Deputy county administrator John Bernal gives the 1997 transportation bond program an overall "B" grade while acknowledging Orange Grove Road won't be widened with its funds.

"River Road now takes some of the pressure off Orange Grove," Bernal says, "but we'll have to deal with it eventually using some other funding source."

According to Cornelio, there are an additional six projects from 1997 totaling $14 million which aren't slated for work in the next five years. "In essence," she says, "these projects are unfunded."

To look at options for the eight delayed projects, consultants are reviewing them, and their reports will soon go to Pima County administrators. By year's end, the Board of Supervisors should be presented with recommendations on how to proceed.

Another nine of the 1997 bond projects were transferred to the Regional Transportation Authority after voters last year approved raising the sales tax for transportation improvements. This shift meant the county provided the RTA with $50 million in bond funds for projects that were originally expected to cost $88 million.

Since the RTA will now be responsible for the nine proposals, Cornelio concludes: "In some ways, the RTA allowed us to complete these projects."

The county is also trying to generate additional money for road work by asking the city of Tucson to reimburse it for relocating Tucson Water lines from the path of street widenings (See "Money Grab," Currents, Feb. 15). This contentious issue has dragged on for years, but some progress may be being made.

As soon as next week, the Tucson City Council could review a partial settlement. Under the tentative agreement, Tucson Water would use $1.1 million of its capital-program funds to pay the county for past pipeline relocations. At the same time, Pima County Wastewater would reimburse Tucson's transportation department between $700,000 and $800,000 for moving sewers.

Assistant County Administrator Nanette Slusser thinks approval of this agreement is significant. "If we see checks change hands, that's a sign of goodwill," she says.

But even if approved, this agreement doesn't get to the heart of the water-line-relocation issue. Unlike every other water utility in Pima County, Tucson Water now only pays the county for half of the actual construction costs of moving its pipes out of the way of roadwork, thanks to a long-standing intergovernmental agreement

"We're taking one step at a time to get this resolved. Hopefully, we'll get things worked out," says assistant city manager Karen Masbruch.

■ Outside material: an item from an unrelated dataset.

| Crystal | Symmetry | Functional | Splitting between the spin-up and spin-down conduction band minima [eV] | Energy of the next band above the CBM at the same k-point, relative to the CBM [eV] | Smallest energy separation to the next band among states near the valence band maximum [eV] | Effective hole mass mh* along the direction of smallest mass [m₀] | Hole effective mass in the heaviest direction [m₀] | Magnitude of the exchange splitting of the valence band edge [eV] |
|---|---|---|---|---|---|---|---|---|
| La₂C₃N₆ | R-3c, No. 167 | a calculation of effective masses (r²SCAN on HSE06's structure, without spin-orbit coupling) | 0.00 | 0.13 | 0.00 | 1.52 | 8.27 | 0.00 |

However, a final settlement is nowhere on the horizon.

"Pima County would like the city to pay 100 percent of both the construction and design costs," explains Slusser. "We've been talking, but we haven't gotten real far."

As a result, a few months ago, Pima County began withholding payments on a proposed grade-separated interchange at 22nd Street and Kino Boulevard. Being planned by the city, this project was to be funded in part with $10 million from the 1997 road-bond package.

While city officials say the county's withholding of these payments hasn't yet affected the project, Cornelio says the consultants' bills of about $2,000 a month won't be paid "until resolution of the issues."

Another thing that could compound the stalemate is the wording of the "Tucson Water Users' Bill of Rights" initiative. One of its provisions forbids Tucson Water from adding a charge to customers' bills that would pay for roadwork. If the initiative is approved by voters in November, the city would have to come up with another source of funding for the estimated $43 million in reimbursable county water-line relocations over the next 12 years.